### Problem description:
Pick out every line of the entries below where "change" occurs, and copy those lines.

_ _ _

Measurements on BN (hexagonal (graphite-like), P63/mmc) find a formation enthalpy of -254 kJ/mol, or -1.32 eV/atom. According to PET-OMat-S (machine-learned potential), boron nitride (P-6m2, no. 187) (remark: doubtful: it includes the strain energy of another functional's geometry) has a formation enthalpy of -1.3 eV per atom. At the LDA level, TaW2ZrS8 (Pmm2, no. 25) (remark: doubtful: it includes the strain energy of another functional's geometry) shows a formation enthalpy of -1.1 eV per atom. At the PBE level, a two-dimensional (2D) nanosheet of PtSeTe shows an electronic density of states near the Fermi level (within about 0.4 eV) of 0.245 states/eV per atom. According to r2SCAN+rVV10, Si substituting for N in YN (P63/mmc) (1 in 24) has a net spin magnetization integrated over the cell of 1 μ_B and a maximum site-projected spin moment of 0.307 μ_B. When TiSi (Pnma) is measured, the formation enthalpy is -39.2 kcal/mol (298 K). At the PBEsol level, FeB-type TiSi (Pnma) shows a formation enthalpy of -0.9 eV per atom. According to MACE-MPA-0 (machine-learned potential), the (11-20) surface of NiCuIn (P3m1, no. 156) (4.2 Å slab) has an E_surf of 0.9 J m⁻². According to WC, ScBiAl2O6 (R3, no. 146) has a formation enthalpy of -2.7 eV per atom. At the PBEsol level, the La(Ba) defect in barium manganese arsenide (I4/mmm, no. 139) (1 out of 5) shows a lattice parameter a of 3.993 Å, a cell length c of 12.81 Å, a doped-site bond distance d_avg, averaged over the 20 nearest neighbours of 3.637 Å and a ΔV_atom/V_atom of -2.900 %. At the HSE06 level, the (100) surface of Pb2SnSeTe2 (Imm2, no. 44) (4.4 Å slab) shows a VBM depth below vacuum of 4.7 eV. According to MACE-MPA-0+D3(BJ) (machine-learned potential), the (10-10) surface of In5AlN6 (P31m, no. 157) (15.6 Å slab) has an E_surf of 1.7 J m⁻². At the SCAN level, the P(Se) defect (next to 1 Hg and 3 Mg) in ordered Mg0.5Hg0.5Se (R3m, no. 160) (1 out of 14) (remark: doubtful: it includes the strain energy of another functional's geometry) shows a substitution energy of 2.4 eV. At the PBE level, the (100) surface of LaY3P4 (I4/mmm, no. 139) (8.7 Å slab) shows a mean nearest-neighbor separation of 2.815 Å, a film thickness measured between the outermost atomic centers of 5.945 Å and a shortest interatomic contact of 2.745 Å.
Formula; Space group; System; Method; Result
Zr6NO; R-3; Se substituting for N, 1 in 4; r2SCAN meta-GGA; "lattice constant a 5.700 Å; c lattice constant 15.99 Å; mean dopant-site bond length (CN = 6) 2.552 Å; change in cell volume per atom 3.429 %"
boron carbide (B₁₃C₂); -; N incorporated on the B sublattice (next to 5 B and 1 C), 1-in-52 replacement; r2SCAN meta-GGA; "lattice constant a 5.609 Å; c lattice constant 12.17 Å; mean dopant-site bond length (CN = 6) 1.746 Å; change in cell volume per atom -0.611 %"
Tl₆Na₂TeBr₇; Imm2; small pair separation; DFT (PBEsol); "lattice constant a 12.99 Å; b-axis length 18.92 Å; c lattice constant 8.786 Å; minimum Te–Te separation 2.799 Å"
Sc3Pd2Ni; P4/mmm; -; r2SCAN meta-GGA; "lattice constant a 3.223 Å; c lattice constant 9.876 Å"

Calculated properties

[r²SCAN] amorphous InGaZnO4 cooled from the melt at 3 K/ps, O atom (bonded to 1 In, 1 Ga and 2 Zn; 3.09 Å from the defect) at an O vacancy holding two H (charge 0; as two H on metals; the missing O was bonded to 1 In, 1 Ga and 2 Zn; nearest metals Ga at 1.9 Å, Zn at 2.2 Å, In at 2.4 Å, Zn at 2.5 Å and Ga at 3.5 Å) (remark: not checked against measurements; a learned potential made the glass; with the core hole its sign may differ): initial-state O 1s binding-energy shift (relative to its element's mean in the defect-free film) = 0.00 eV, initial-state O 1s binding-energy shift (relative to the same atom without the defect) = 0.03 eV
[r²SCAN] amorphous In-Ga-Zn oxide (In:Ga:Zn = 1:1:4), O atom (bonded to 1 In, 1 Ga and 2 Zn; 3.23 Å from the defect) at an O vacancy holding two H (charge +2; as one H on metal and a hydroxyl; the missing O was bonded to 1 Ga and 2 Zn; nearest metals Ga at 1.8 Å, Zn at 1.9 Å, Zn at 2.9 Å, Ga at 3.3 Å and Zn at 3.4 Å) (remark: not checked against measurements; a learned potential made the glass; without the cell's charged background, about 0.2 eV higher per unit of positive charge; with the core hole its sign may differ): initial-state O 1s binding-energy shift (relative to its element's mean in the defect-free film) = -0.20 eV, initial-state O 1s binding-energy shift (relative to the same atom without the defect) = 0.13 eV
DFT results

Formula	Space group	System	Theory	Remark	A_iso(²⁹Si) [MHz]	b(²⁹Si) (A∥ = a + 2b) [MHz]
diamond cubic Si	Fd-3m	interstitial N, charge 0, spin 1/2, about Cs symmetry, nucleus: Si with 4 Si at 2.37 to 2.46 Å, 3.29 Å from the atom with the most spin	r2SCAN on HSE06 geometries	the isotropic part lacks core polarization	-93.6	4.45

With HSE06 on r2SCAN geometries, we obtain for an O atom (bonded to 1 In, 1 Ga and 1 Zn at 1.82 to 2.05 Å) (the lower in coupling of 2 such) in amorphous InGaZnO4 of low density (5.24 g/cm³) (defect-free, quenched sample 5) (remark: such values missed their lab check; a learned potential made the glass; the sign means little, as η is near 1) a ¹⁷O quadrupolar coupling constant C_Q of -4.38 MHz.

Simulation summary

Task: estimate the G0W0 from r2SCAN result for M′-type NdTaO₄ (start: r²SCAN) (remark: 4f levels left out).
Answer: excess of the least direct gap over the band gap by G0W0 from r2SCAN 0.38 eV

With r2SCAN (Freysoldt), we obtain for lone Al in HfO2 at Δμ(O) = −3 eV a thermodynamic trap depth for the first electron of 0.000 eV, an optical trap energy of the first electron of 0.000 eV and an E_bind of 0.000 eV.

_ _ _

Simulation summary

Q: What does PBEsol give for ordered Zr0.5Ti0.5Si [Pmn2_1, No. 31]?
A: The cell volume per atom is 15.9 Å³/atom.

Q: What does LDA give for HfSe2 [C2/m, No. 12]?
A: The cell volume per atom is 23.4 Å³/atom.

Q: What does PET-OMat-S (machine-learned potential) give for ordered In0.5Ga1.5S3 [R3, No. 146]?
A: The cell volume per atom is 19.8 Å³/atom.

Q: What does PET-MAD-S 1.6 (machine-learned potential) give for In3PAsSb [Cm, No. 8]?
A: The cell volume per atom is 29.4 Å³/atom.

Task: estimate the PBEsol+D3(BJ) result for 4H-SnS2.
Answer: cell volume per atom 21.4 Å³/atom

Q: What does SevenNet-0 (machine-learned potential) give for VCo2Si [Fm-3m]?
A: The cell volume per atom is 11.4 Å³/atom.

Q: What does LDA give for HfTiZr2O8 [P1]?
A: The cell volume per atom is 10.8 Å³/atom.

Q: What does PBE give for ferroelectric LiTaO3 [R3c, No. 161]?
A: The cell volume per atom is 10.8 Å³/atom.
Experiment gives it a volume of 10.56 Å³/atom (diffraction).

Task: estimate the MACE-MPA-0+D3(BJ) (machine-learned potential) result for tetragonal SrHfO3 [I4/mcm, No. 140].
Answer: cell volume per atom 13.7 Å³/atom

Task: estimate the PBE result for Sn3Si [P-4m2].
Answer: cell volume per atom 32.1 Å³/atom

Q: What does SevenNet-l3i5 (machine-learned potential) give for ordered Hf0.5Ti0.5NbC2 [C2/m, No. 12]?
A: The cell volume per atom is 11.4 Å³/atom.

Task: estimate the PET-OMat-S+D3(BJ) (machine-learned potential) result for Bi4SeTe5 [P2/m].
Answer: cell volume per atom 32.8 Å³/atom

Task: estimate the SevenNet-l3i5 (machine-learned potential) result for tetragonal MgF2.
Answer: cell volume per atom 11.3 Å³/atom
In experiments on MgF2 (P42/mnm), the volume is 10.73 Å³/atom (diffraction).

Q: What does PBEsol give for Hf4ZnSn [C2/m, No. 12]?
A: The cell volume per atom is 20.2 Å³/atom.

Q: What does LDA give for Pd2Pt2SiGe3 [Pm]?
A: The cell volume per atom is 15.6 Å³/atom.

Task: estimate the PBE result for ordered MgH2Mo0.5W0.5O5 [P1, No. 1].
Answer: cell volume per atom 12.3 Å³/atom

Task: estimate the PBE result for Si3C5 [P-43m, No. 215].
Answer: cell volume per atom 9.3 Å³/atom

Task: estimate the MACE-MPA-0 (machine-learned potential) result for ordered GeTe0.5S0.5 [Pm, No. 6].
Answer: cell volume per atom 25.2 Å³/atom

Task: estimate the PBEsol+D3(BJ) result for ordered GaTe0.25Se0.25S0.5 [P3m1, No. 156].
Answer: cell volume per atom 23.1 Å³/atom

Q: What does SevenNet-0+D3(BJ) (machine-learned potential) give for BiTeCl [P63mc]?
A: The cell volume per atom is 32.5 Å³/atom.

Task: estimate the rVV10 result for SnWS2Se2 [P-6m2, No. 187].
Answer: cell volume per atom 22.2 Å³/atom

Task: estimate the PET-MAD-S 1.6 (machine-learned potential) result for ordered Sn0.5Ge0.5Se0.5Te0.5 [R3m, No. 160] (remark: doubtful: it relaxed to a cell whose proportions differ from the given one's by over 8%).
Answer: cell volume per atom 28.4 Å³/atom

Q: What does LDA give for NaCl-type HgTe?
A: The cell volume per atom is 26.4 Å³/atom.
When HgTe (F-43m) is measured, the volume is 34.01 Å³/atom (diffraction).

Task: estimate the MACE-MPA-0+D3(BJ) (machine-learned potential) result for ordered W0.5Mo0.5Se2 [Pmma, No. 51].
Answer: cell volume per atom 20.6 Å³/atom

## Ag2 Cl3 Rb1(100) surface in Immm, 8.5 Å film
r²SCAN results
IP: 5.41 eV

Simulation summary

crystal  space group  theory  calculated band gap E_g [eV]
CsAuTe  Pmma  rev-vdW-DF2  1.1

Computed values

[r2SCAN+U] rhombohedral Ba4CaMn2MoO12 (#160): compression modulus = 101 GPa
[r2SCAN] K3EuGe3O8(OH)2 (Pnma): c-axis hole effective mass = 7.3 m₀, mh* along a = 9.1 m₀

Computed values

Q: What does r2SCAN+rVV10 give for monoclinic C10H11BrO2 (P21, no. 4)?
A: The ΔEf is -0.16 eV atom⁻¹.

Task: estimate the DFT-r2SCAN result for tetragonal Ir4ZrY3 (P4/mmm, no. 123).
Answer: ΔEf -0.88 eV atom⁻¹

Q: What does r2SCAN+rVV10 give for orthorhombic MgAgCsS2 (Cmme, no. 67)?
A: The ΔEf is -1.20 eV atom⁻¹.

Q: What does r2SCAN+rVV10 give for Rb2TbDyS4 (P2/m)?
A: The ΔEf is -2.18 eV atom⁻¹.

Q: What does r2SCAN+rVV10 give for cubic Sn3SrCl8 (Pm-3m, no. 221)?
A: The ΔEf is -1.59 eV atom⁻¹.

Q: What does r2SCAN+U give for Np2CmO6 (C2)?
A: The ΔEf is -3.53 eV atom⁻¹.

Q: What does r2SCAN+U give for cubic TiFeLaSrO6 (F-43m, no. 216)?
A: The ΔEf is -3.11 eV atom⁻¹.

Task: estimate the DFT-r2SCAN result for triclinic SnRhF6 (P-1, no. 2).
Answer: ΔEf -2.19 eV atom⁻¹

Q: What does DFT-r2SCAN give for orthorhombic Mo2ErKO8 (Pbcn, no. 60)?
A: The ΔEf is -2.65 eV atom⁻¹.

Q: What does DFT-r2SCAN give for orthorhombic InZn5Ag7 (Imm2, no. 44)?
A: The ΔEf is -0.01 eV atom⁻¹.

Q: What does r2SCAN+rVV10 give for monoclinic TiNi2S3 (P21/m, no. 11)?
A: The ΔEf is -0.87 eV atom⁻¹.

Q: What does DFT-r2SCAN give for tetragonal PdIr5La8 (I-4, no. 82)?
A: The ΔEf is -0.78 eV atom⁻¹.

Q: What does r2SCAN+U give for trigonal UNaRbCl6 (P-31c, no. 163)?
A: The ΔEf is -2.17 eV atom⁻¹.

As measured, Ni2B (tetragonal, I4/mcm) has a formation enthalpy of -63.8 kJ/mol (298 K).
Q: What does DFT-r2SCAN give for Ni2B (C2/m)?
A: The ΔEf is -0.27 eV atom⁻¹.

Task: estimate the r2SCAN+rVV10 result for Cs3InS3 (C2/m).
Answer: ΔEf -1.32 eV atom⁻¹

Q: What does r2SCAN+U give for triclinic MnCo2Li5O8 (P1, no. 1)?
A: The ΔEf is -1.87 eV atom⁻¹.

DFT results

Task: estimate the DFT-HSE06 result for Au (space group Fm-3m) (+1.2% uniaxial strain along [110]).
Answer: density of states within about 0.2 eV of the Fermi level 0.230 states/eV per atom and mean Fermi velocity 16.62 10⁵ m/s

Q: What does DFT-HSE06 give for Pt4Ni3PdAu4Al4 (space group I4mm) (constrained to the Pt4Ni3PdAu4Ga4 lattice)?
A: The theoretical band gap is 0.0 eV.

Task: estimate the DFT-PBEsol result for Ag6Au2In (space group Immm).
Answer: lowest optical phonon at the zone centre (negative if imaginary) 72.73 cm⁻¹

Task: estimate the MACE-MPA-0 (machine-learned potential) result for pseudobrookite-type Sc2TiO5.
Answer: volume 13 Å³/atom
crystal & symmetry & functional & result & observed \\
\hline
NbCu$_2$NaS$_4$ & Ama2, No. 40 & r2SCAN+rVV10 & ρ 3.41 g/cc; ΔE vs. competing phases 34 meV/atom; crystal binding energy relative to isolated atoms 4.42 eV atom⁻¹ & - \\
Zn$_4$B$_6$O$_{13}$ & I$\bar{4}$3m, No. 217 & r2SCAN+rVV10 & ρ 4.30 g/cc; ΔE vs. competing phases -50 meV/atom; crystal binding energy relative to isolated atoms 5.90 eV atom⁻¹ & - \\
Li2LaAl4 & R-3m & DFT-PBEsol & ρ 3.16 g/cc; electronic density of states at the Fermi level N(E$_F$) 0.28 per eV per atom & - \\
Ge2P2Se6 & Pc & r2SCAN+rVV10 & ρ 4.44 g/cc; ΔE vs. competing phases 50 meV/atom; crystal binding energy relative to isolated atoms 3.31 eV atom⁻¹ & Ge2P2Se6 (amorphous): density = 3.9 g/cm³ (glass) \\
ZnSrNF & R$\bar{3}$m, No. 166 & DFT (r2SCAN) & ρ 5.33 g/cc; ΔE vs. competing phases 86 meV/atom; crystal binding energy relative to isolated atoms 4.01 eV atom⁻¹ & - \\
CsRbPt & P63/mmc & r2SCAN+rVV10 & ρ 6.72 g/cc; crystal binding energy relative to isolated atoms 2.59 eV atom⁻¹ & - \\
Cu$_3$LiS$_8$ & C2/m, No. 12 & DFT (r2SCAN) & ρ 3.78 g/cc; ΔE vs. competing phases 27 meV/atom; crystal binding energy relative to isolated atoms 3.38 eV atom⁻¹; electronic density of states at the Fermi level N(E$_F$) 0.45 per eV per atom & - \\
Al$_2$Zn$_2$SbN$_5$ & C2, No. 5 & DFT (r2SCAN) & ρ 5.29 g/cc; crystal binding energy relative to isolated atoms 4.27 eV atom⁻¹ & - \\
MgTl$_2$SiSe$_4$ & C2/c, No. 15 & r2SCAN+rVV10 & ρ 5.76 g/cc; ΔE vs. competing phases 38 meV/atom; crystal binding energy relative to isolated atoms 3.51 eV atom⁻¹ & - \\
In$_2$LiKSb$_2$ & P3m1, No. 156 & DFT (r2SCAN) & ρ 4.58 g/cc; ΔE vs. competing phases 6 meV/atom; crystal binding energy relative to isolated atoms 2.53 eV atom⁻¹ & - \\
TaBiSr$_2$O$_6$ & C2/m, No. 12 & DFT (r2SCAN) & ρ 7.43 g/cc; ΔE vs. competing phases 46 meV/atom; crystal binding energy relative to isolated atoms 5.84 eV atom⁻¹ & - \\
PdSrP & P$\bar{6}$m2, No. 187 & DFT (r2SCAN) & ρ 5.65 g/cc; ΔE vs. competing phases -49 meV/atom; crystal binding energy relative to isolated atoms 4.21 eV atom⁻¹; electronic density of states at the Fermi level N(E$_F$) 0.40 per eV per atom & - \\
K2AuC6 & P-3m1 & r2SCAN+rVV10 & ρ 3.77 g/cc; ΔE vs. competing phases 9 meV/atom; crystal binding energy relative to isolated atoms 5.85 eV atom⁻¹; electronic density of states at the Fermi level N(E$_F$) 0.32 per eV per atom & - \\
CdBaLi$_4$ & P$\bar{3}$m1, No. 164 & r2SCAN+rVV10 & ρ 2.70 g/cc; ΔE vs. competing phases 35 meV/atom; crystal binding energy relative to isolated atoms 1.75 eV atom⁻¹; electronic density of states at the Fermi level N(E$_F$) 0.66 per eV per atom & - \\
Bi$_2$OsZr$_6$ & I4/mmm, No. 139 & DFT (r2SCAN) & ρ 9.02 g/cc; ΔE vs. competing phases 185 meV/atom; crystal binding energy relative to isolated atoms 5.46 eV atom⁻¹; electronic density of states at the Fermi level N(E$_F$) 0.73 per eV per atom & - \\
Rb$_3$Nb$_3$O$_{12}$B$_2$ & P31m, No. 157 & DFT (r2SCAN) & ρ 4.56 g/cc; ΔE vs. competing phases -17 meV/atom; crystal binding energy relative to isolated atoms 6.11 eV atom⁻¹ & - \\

_ _ _

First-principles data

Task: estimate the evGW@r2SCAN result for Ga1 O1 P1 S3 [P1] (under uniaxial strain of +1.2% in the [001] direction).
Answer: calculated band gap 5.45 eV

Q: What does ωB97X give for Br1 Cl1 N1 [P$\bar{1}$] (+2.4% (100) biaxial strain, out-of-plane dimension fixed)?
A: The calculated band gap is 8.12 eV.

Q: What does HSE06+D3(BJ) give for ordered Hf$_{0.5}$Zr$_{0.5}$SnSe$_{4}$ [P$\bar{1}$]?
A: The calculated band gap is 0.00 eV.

_ _ _

### Output for this exercise:
Zr6NO; R-3; Se substituting for N, 1 in 4; r2SCAN meta-GGA; "lattice constant a 5.700 Å; c lattice constant 15.99 Å; mean dopant-site bond length (CN = 6) 2.552 Å; change in cell volume per atom 3.429 %"
boron carbide (B₁₃C₂); -; N incorporated on the B sublattice (next to 5 B and 1 C), 1-in-52 replacement; r2SCAN meta-GGA; "lattice constant a 5.609 Å; c lattice constant 12.17 Å; mean dopant-site bond length (CN = 6) 1.746 Å; change in cell volume per atom -0.611 %"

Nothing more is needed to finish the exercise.